Seven years later, Economic Secretary to the Treasury, Ed Balls, announced that he would make the ISA scheme permanent. The process was also streamlined, allowing investors to roll their PEPs, TESSAs and some other savings schemes into an ISA wrapper. Balls also made it possible for savers to transfer money between a cash ISA and a stocks and shares ISA.

  • 2008: The ISA allowance is increased

In the midst of the global financial crisis, Chancellor Alistair Darling pledged to increase the ISA allowance to £10,200 over the next two years.  The new upper limit would initially apply only to people aged 50 and over, but it would be rolled out to all ISA investors from 6 April 2010.

  • 2010: George Osborne cements ISA legacy 

One election later, and the Conservative/Liberal Democrat coalition stood by the previous Chancellor’s plan to link the ISA allowance with the Retail Price Index (RPI), and introduce a Junior ISA for under-18s. 

  • 2011: Junior ISA launched

The first ever Junior ISA is officially launched, replacing the previous Child Trust Funds and allowing parents (and grandparents) to save up to £3000 per year on behalf of their children. This limit was quickly increased to £3600, to be held in cash or stocks and shares.

  • 2015: Inheritance ISA, Help-to-Buy ISA, and Flexi ISA introduced

The ISA family expanded in 2015 with the launch of the Inheritance ISA, Help-to-Buy ISA, and Flexible ISA. The Inheritance ISA allows spouses and civil partners to inherit each other’s ISA savings when one of them dies. Under previous rules, all ISA savings stopped being tax-free upon the saver’s death.

The Help-to-Buy ISA was introduced as a way to ease the UK’s housing crisis, and offered a government bonus of up to 25% for first time buyers who saved between £1600 and £12,000 through the scheme.

Finally, the introduction of the Flexible ISA meant that savers could remove and replace money from their ISA accounts during the same cash year, without affecting the overall allowance.

In this same year, the ISA allowance was increased to £15,240.

  • 2016: Innovative Finance ISA launched

Initially floated in December 2015, by April 2016 the Innovative Finance ISA (IFISA) had become law, allowing investors to keep all or part of their ISA allowance in the alternative finance sector – specifically, through peer-to-peer lenders and crowdfunding sites.

A regulatory backlog meant that only a handful of companies were able to offer IFISAs at the time of the launch. But by the end of the year, uptake was soaring, as some IFISA providers were able to offer double-digit tax-free returns.

  • 2017: Philip Hammond introduces the Lifetime ISA

Under the new Theresa May conservative government, Chancellor Philip Hammond increased the annual ISA allowance to £20,000 and introduced the Lifetime ISA (LISA) as an extension of the hugely popular Help-to-Buy ISA. Any adult under the age of 40 is entitled to open a LISA, saving up to £4000 per year until the age of 60. Like the Help-to-Buy ISA, the government would top up any savings with a 25% tax-free bonus. However, the money could only be used to buy your first home, or to fund your retirement.

The problem with cash

Over the past 18 years, the ISA has grown in stature, value and popularity. Ultimately, it’s hard to argue with any system which offers tax-free savings through a range of varied investment structures.

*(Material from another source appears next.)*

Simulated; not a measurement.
{"formula": "Cs2V2O6·H2O", "space_group": "Pbcm", "property": "lattice thermal conductivity", "of": {"temperature_K": 300}, "method": {"name": "the phonons' Boltzmann equation with three-phonon, four-phonon and isotope scattering, and wave-like tunnelling between branches, on forces from r²SCAN", "program": "The DFT code, phono3py 4.13 and FourPhonon 1.3, with our own scripts for the force constants", "known_error": "In our tests near 300 K, some in PBEsol, crystals that were too anharmonic for this method or had imaginary modes came out at 0.3 to 4 times the measured value."}, "notes": ["An element's sites are numbered in the order in which the structure lists them.", "Wavevectors q are in the reciprocal axes of the conventional cell.", "The remaining notes are on the crystal's structure and ground state.", "In a chromate or an alkali metal's vanadate, the gap in r²SCAN can be too wide, as four were by 15 to 23% in our tests."], "caution": "Some of these results are doubtful; see the notes after them.", "values": {"conductivity_W_per_m_K": null}, "structure": {"cell": {"a": 5.704, "b": 18.225, "c": 9.018}, "sites": [["Cs", "4d", 0.0811, 0.2009, 0.25], ["Cs", "4d", 0.0869, 0.4672, 0.25], ["V", "8e", 0.3941, 0.6619, 0.5627], ["O", "4c", 0.7087, 0.25, 0], ["O", "4d", 0.2916, 0.8493, 0.25], ["O", "4d", 0.3806, 0.0518, 0.25], ["O", "8e", 0.2815, 0.5976, 0.0443], ["O", "8e", 0.3202, 0.1589, 0.5562], ["H", "8e", 0.4781, 0.0656, 0.1654]], "relaxed_in": "r²SCAN", "starting_structure": "a measured one from the Crystallography Open Database"}, "ground_state": {"method": "r²SCAN", "program": "dft", "energy_above_hull_meV_per_atom": 1, "magnetic_order": "none"}, "notes_on_the_results": {"notes": ["The conductivity isn't settled, since the calculation gives its phonons a mean width of 19.1% of their frequencies, counting none as over 100%, which is too wide for the method, whose limit is 8%. That width may be the method's error, since the crystal has stiff bonds, with phonons up to 3535 cm⁻¹, and where such bonds swing, as in a molecular ion, this method can overstate four-phonon scattering. Without four-phonon scattering, whose calculated rates are unsure once they are so high, the mean width would be 6.2%. The fitted force constants give no imaginary phonon.", "The solution itself came to 0.79 W/(m K), as a mean over directions. That and the figures below may be far off, and count as no values. In our tests, crystals that were too anharmonic mostly came out at 0.4 to 0.9 times their measured conductivities, but CuI at 4 times. The force constants were fitted to the forces in 36 randomly displaced supercells, with Born charges found by perturbation theory with r²SCAN.", "By direction, the solution came to 0.67 W/(m K) along a, 0.51 along b and 1.18 along c.", "The heat capacity is 1.62 MJ/(m³ K). In displacements as large as classical thermal motion's, the cubic forces are 17% of the harmonic ones. The strongest bonds set that figure, which says little of a loosely held atom. Over all the modes, most of which carry little heat, the phonons' widths are on average 19.1% of their frequencies, and would be 6.2% without four-phonon scattering. Four-phonon collisions make 34% of the scattering of those that carry the heat.", "Half of the heat is carried by phonons below 31 cm⁻¹, and nine tenths below 344, in a spectrum that reaches 3535 and whose widest gap runs from 1660 to 3502. Half is carried by free paths of over 2.4 nm, in modes that hold 1.2% of the heat capacity. Half is carried by phonons that are faster than 1.5 km/s, and half by those that live longer than 2.2 ps. These medians follow whichever modes still carry the heat, so more scattering can raise them. Those figures are of the mean over directions. In the worst one, half of the heat is carried by modes that hold 0.17% of the heat capacity, and the carriers' velocities have a median component that way of 1.4 km/s, and their lifetimes a median of 3.8 ps. In the best, those are 3.5%, 1.3 km/s and 0.36 ps.", "By frequency, in steps of 100 cm⁻¹ from zero, the shares of the heat are 71, 11, 5, 5, 0, 2, 0 and 3%, with 3% above 800. By branch, counted from the lowest at each wavevector, the first 6 carry 14, 13, 15, 8, 8 and 1%, and the other 150 together 42%.", "These are the 8 modes with the largest shares of the heat on this mesh of 63 wavevectors, each with its number of equivalent wavevectors, its frequency, speed and lifetime, and their joint share: branch 3 at q = (1/7, 0, 0), ×2, 23 cm⁻¹, 2.8 km/s, 9.4 ps, 9.7%; branch 5 at q = (1/7, 1/3, 0), ×4, 31 cm⁻¹, 2.7 km/s, 3.8 ps, 6.1%; branch 4 at q = (0, 1/3, 0), ×2, 17 cm⁻¹, 2.4 km/s, 7.6 ps, 3.9%; branch 1 at q = (1/7, 1/3, 0), ×4, 14 cm⁻¹, 1.4 km/s, 7.4 ps, 3.3%; branch 2 at q = (0, 1/3, 0), ×2, 12 cm⁻¹, 1.9 km/s, 9.3 ps, 3.1%; branch 2 at q = (1/7, 0, 0), ×2, 17 cm⁻¹, 1.8 km/s, 5.7 ps, 2.5%; branch 1 at q = (1/7, 1/3, 1/3), ×8, 23 cm⁻¹, 1.3 km/s, 2.5 ps, 2.3%; branch 1 at q = (0, 1/3, 0), ×2, 9 cm⁻¹, 1.4 km/s, 12 ps, 2.2%. The modes nearest Γ also stand for the longer waves that the mesh misses, so their shares, and those of the lowest frequencies, depend on the mesh. The four-phonon rates are sampled at random, so the lifetime and share of a mode that is scattered mostly that way can be far off.", "It would be 18% higher without four-phonon scattering, the same with one isotope of each element, and the same by relaxation times. Tunnelling between modes gives 78% of it, or 0.61 W/(m K), which is left out of the shares of the heat above. Our own correction for the longest sound waves, which phono3py's mesh samples poorly, gives 3% of the conductivity. In grains of 100 nm, whose walls scatter every phonon, it is 0.77 W/(m K), or 97% as much. That includes 0.61 W/(m K) of tunnelling, which was calculated again with the walls' scattering added to the modes' widths. Of the heat in those grains, tunnelling aside, half is carried below 31 cm⁻¹ and nine tenths below 354, and the lowest three branches carry 40%. With tunnelling, the conductivity within such a grain is 0.65 W/(m K) along a, 0.50 along b and 1.17 along c. Tunnelling isn't calculated again for the mean values without four-phonon scattering and with one isotope of each element, but is held at 0.61 W/(m K).", "By the fitted force constants, the lowest optical mode at Γ is 22 cm⁻¹, moving the atoms mostly along c, with 46% of its kinetic energy on Cs (45% on Cs1), 28% on O and 26% on V; and the lowest mode of the waves that double the cell, at q = (0, 1/2, 0), is 13 cm⁻¹, moving the atoms mostly along c, with 56% of its kinetic energy on Cs (29% on Cs1 and 27% on Cs2), 23% on O and 21% on V. Under 40 cm⁻¹ the fit can be off by tens of cm⁻¹, and can hide a weak instability. A mode can be low because its atoms are heavy, so these shares needn't show which atom is held most loosely.", "At 300 K its phonons are strongly damped. Heat then also shifts their frequencies, which is left out, and can change the value by a third or more. The widths and the four-phonon share may be too high, and the conductivity too low, since the crystal has stiff bonds, with phonons up to 3535 cm⁻¹, and where such bonds swing, as in a molecular ion, this method can overstate four-phonon scattering. Hydrogen's zero-point motion is large, and its effect on the force constants is left out. In our test, r²SCAN gave LiH 1.5 times its measured conductivity, and NaH 3 times a pressed pellet's.", "A separate calculation of its harmonic spectrum, by frozen waves, found no imaginary mode at its own wavevectors."]}, "run_times": {"this_property": ["Drawing of randomly displaced supercells: 4 s on 4 vCPUs (AMD EPYC).", "r²SCAN single point, 40 runs: from 17 s (156 atoms, 3 k-points) to 1.9 min (260 atoms, 2 k-points) on 16 vCPUs, summing to 33 min.", "r²SCAN DFPT permittivity and Born charges with their ground state (52 atoms, 12 k-points, further k-points of its own for the field's response): 26 s on 16 vCPUs (AMD EPYC).", "phono3py and FourPhonon, phonon Boltzmann transport with three-phonon scattering and randomly sampled four-phonon processes, after a fit of force constants to given forces (52 atoms, 63 three-phonon q-points): 11 min on 16 vCPUs (Intel Xeon).", "Together these used 12 vCPU-hours."]}}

However, by limiting yourself to cash ISAs, you could be robbing yourself of the best value deals. Although cash ISAs appear to be the most risk-averse option, they have been stymied by the low base rate over the past 10 years, meaning that many cash ISA savers have actually been losing value on their money. That’s because the interest rates on cash ISAs have been below the running rate of inflation, effectively meaning your savings are eroding in value.

There is so much more to ISAs than low-paying cash accounts. Investors and savers have never had more choice. Whether you are saving for your child’s future, for your own pension fund, your first home, or for capital growth, there is an ISA out there to suit you.